Improved access to data through better search, extraction, and analysis tools will enable greater participation across all segments of society interested in democratic process and social trends. The demonstration portal and its tools will illustrate the potential of using structured documentation as a foundation for tools development and will be extensible to other surveys, leading to improved accessibility for other social science data resources. The large base of metadata and the open source applications developed for this project will encourage software developers to create new ways to access ANES, GSS, and other data. New workflows will focus on metadata re-use over the life cycle, leading to greater efficiencies and cost-savings in creating DDI metadata for all social science data projects.

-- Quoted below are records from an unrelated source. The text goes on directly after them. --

| Compound | Symmetry | System | Functional | Remark | Result |
|---|---|---|---|---|---|
| CuO5Ti2 | C2/c | - | HSE06 hybrid DFT | - | computed largest eigenvalue gap in the neighborhood of the Fermi level 3.471 eV; computed energy gap between occupied and unoccupied states 3.471 eV; maximum site-projected spin moment 0.766 μ_B |
| PbTe3 | P4/mmm | - | r2SCAN meta-GGA | - | computed bandgap 0.0 eV |
| Co3W | - | (100) film, approximately 8 Å in thickness, {0001}-oriented with respect to the parent hexagonal axes | DFT (PBEsol) | - | workfunction 5.2 eV |
| (11-20)-oriented ordered Cd0.8Zn0.2Se0.2Te0.8 surface | R3m | 8.9 Å thick layer | DFT (PBEsol) | - | conduction band minimum below the vacuum level 3.9 eV |
| orthorhombic magnesium silicon nitride | Pna2_1 | substitutional Rh impurity at the Mg site (RhMg), substitution level 1/8 | MACE-MPA-0 (machine-learned potential) | - | substitutional energy 4.9 eV |
| tungsten digermanide (WGe2) | I4/mmm | substitutional Bi impurity at the W site (BiW), substitution level 1/9 | DFT (PBEsol) | - | density of states N(E) averaged over approximately EF ± 0.4 eV 0.304 states/eV per atom |
| (010)-oriented Ag2GeHgS3Te surface | Cm | 8.0 Å thick layer | r²SCAN+D3(BJ) | - | γ_surf 0.4 J/m^2 |
| barium tungsten oxide (BaWO4) | C2/c | substitutional As impurity at the W site (AsW), substitution level 1/4 | r2SCAN meta-GGA | - | computed largest eigenvalue gap in the neighborhood of the Fermi level 4.821 eV; computed energy gap between occupied and unoccupied states 0.110 eV |
| ordered W0.6Mo0.4Ge0.2Si1.8 | Fmm2 | neutral Ge-on-W antisite (GeW) (next to 3 Ge and 7 Si), 45-atom cell, μi = μi(pure element) | BEEF-vdW | doubtful: it includes the strain energy of another functional's geometry | defect formation enthalpy ΔHf 5.0 eV |
| As4BGa7Sb4 | Amm2 | substitutional In impurity at the Ga site (InGa) (site 3 of 5), substitution level 1/14 | DFT (PBEsol) | - | substitutional energy 0.3 eV |
| (11-20)-oriented ordered ZnSe0.6Te0.4 surface | R3m | 6.2 Å thick layer | DFT (PBEsol) | - | conduction band minimum below the vacuum level 3.7 eV |
| Pb4O2SBr2 | C2/m | - | HSE06 hybrid DFT | - | shortest interatomic distance 2.243 Å |
| ordered MnGa0.25Al0.75 | Pmmm | neutral Al-on-Mn antisite (AlMn) (next to 6 Al, 2 Ga and 4 Mn), 32 atoms per supercell | PBEsol+DMFT | - | max. long-lived d moment (PM state) 2.744 μ_B; largest instantaneous d-shell magnetic moment 3.087 μ_B |
| Ag7Cu | P-1 | neutral Cu-on-Ag antisite (CuAg) (site 1 of 4), in the copper-rich limit, using a cell of 24 atoms | r²SCAN+SOC | doubtful: it includes the strain energy of another functional's geometry | defect formation enthalpy ΔHf 0.4 eV |
| AsBaSb | P3m1 | - | r2SCAN meta-GGA | - | atomic volume 33 Å^3/atom |
| (110)-oriented Ir8V surface | I4/mmm | 11.4 Å thick layer | optB88-vdW | - | density of states N(E) averaged over approximately EF ± 0.2 eV 1.129 states/eV per atom |
| TiCl2 | - | V substituting for Ti in a sheet, 1 in 12 | HSE06 hybrid DFT | doubtful | ionization potential (IP) 4.6 eV |
| (010)-oriented Pt6Rh2Ru surface | C2/m | 3.9 Å thick layer | HSE06 hybrid DFT | - | density of states N(E) averaged over approximately EF ± 0.2 eV 0.954 states/eV per atom |
| CoHfPt2 | P4/mmm | - | PET-OMat-S (machine-learned potential) | - | Hill-averaged shear modulus GH 112.8 GPa; Young's modulus (Voigt–Reuss–Hill average) 289.1 GPa; elastic stiffness constant C11 318.1 GPa; elastic stiffness constant C12 172.6 GPa; elastic stiffness constant C13 163.7 GPa; elastic stiffness constant C33 346.4 GPa |
| (010)-oriented LaPd2Sn2 surface | C2/m | 13.6 Å thick layer | DFT (PBEsol) | - | workfunction 4.1 eV |
| (010)-oriented Co4Ir3 surface | P-1 | 10.4 Å thick layer | DFT (PBEsol) | - | γ_surf 2.9 J/m^2 |
| Mo2ReSSe5 | Cm | sheet, 1L | HISS | doubtful | workfunction 4.4 eV |
| Na3Sr2CaSb2Bi | Amm2 | (010) surface, 7.0 Å film | HSE06 hybrid DFT | doubtful: it includes the strain energy of another functional's geometry | γ_surf 0.7 J/m^2 |
| Pb5Sn2Se7 | C2/m | (001) surface, 9.5 Å film | HSE06 hybrid DFT | - | ionization potential (IP) 4.8 eV |
| (0001)-oriented Au2Ga2Sn surface | P6_3/mmc | 12.8 Å thick layer | DFT (PBEsol) | - | γ_surf 0.9 J/m^2 |
| I6Pb5S2 | C2/m | sheet, 3-layer stack | vdW-DF-cx | - | ionization potential (IP) 5.8 eV |
| Nb3Se8W | - | sheet | rev-vdW-DF2 | - | workfunction 5.6 eV |
| SnF3 | C2/c | O substituting for F (site 1 of 3), 1 in 36 | DFT (PBEsol) | - | ⟨dNN⟩ (dopant site, 2-fold coordination) 1.979 Å; volume change per atom -1.468 % |
| (100)-oriented Ir2La2Ni surface | Immm | 4.3 Å thick layer | BLYP | - | γ_surf 1.1 J/m^2 |
| ordered SnS1.2Se0.8 | - | substitutional As impurity at the S site (AsS) (site 2 of 3) in a sheet, substitution level 1/12 | DFT-LDA | doubtful | total magnetization of the cell 0.333 μ_B; maximum site-projected spin moment 0.105 μ_B |
| Ga2PdRu | Fm-3m | neutral Pd-on-Ga antisite (PdGa), 32 atoms per supercell | DFT-LDA | - | density of states N(E) averaged over approximately EF ± 0.4 eV 0.396 states/eV per atom |
| Fe2PdPt5V | Fmm2 | - | DFT (PBEsol) | doubtful | ΔHf -0.3 eV atom⁻¹ |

First-principles data

Calculations on the Sr-Ca compound Sr2Ca [#164] with DFT-PBEsol yield a volume of 47.9 Å³/atom.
DFT results

compound, space group, method, result
Y2In3UTe6, No. 12, r2SCAN+rVV10, electron DOS effective mass 2.0 mₑ; electron effective density of states (Nc) at room temperature 7e+19 cm⁻³; separation between the lowest conduction band and the next one of the same spin 0.03 eV; effective mass of a hole (m*_h) 0.21 mₑ; density of states effective mass of holes 0.20 mₑ; effective density of states for holes at room temperature 2.3e+18 cm⁻³
KNaMn2F6, No. 8, r2SCAN+U, electron DOS effective mass 0.54 mₑ; electron effective density of states (Nc) at room temperature 1e+19 cm⁻³; separation between the lowest conduction band and the next one of the same spin 1.76 eV; effective mass of a hole (m*_h) 15 mₑ; density of states effective mass of holes 21 mₑ; effective density of states for holes at room temperature 2.3e+21 cm⁻³
ordered In0.25Al0.75N, No. 8, r2SCAN, electron DOS effective mass 0.26 mₑ; electron effective density of states (Nc) at room temperature 3.3e+18 cm⁻³; energy difference between the first and second conduction bands 2.06 eV; effective mass of a hole (m*_h) 1.5 mₑ; density of states effective mass of holes 3.6 mₑ; effective density of states for holes at room temperature 1.7e+20 cm⁻³
CaMnTe2, P-3m1, r2SCAN+rVV10, electron DOS effective mass 0.84 mₑ; electron effective density of states (Nc) at room temperature 1.9e+19 cm⁻³; separation between the lowest conduction band and the next one of the same spin 0.00 eV; effective mass of a hole (m*_h) 0.64 mₑ; density of states effective mass of holes 1.3 mₑ; effective density of states for holes at room temperature 3.5e+19 cm⁻³
Li3YBi2Se6, No. 12, r2SCAN, electron DOS effective mass 0.92 mₑ; electron effective density of states (Nc) at room temperature 2.2e+19 cm⁻³; energy difference between the first and second conduction bands 0.50 eV; effective mass of a hole (m*_h) 0.41 mₑ; density of states effective mass of holes 0.58 mₑ; effective density of states for holes at room temperature 1.1e+19 cm⁻³
C18H18Cl2O, No. 2, r2SCAN+rVV10, electron DOS effective mass 3.8 mₑ; electron effective density of states (Nc) at room temperature 1.9e+20 cm⁻³; energy difference between the first and second conduction bands 0.03 eV; effective mass of a hole (m*_h) 29 mₑ; density of states effective mass of holes 13 mₑ; effective density of states for holes at room temperature 1.2e+21 cm⁻³
Ga2CrCl8, No. 12, r2SCAN+U+rVV10, electron DOS effective mass 16 mₑ; electron effective density of states (Nc) at room temperature 1.5e+21 cm⁻³; separation between the lowest conduction band and the next one of the same spin 0.89 eV; effective mass of a hole (m*_h) 12 mₑ; density of states effective mass of holes 7.8 mₑ; effective density of states for holes at room temperature 5.5e+20 cm⁻³
CsNa2Y2(BO3)(PO4)2, No. 63, r2SCAN, electron DOS effective mass 0.50 mₑ; electron effective density of states (Nc) at room temperature 8.8e+18 cm⁻³; energy difference between the first and second conduction bands 0.99 eV; effective mass of a hole (m*_h) 2.8 mₑ; density of states effective mass of holes 7.0 mₑ; effective density of states for holes at room temperature 4.7e+20 cm⁻³
C7H10O4S2, No. 9, r2SCAN+rVV10, electron DOS effective mass 5.3 mₑ; electron effective density of states (Nc) at room temperature 3e+20 cm⁻³; energy difference between the first and second conduction bands 0.00 eV; effective mass of a hole (m*_h) 18 mₑ; density of states effective mass of holes 14 mₑ; effective density of states for holes at room temperature 1.3e+21 cm⁻³
Rb2LiAsO4, No. 36, r2SCAN, electron DOS effective mass 0.47 mₑ; electron effective density of states (Nc) at room temperature 8e+18 cm⁻³; energy difference between the first and second conduction bands 1.74 eV; effective mass of a hole (m*_h) 5.2 mₑ; density of states effective mass of holes 6.4 mₑ; effective density of states for holes at room temperature 4e+20 cm⁻³
Ag2ZrF8, No. 164, r2SCAN, electron DOS effective mass 6.5 mₑ; electron effective density of states (Nc) at room temperature 4.1e+20 cm⁻³; separation between the lowest conduction band and the next one of the same spin 0.00 eV; effective mass of a hole (m*_h) 0.62 mₑ; density of states effective mass of holes 7.9 mₑ; effective density of states for holes at room temperature 5.6e+20 cm⁻³
CaZnHf2N4, No. 63, r2SCAN, electron DOS effective mass 0.83 mₑ; electron effective density of states (Nc) at room temperature 1.9e+19 cm⁻³; energy difference between the first and second conduction bands 0.07 eV; effective mass of a hole (m*_h) 0.91 mₑ; density of states effective mass of holes 1.1 mₑ; effective density of states for holes at room temperature 2.9e+19 cm⁻³
Rb3LuSi2O7, No. 194, r2SCAN, electron DOS effective mass 0.54 mₑ; electron effective density of states (Nc) at room temperature 1e+19 cm⁻³; energy difference between the first and second conduction bands 0.55 eV; effective mass of a hole (m*_h) 3.1 mₑ; density of states effective mass of holes 4.6 mₑ; effective density of states for holes at room temperature 2.5e+20 cm⁻³
CuNbS3, No. 62, r2SCAN, electron DOS effective mass 3.1 mₑ; electron effective density of states (Nc) at room temperature 1.4e+20 cm⁻³; energy difference between the first and second conduction bands 0.00 eV; effective mass of a hole (m*_h) 1.1 mₑ; density of states effective mass of holes 2.6 mₑ; effective density of states for holes at room temperature 1e+20 cm⁻³
TlBiCuCl6, No. 5, r2SCAN+rVV10, electron DOS effective mass 15 mₑ; electron effective density of states (Nc) at room temperature 1.4e+21 cm⁻³; separation between the lowest conduction band and the next one of the same spin 2.73 eV; effective mass of a hole (m*_h) 5.6 mₑ; density of states effective mass of holes 10 mₑ; effective density of states for holes at room temperature 8.4e+20 cm⁻³
RbNa2Au3P2, No. 166, r2SCAN, electron DOS effective mass 0.84 mₑ; electron effective density of states (Nc) at room temperature 1.9e+19 cm⁻³; energy difference between the first and second conduction bands 1.34 eV; effective mass of a hole (m*_h) 0.34 mₑ; density of states effective mass of holes 0.74 mₑ; effective density of states for holes at room temperature 1.6e+19 cm⁻³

This two-year project has developed new tools and resources to improve access to the American National Election Study (ANES) and the General Social Survey (GSS), which are among the most widely used sources of data about American society. The ANES has been conducting public opinion surveys in Presidential election years since 1948. The GSS is distributed as a cumulative file spanning the years 1972 to the most recent wave (currently 2012). Since 1972 the GSS has asked a standard core of demographic, behavioral, and attitudinal questions, plus topics of special interest. By compiling standardized machine-readable metadata ("data about data") for the all ANES and GSS surveys, we have enabled the application of new online services that assist users in finding and retrieving data. Users can now search for specific questions among more than 79,521 variables in 58 ANES surveys and the cumulative GSS 1972-2012 dataset, which contains 5,558 variables. A Question Bank allows users to compare questions and results across surveys, and a Data Extraction tool assists users in compiling customized subsets. We have also created a consolidated variable classification that allows users to find concepts across all waves of both studies. The tools developed for this project point to new ways for researchers to discover data. Currently, if a researcher wants to find a specific variable or combination of variables, she must download and examine codebooks and survey instruments for each potential source of data. We have demonstrated that this entire process can be provided online in ways that save time and provide much better information. Our examination of the workflows of GSS and ANES have resulted in a new model for the continuous capture of metadata, which promises to reduce costs and produce higher quality documentation. While the production of research data is a highly automated process, production of metadata is still manual, tedious, and repetitive. We have already initiated the process of creating a new standard for describing data transformations, which is required for automating the capture of metadata during the final stages of data production.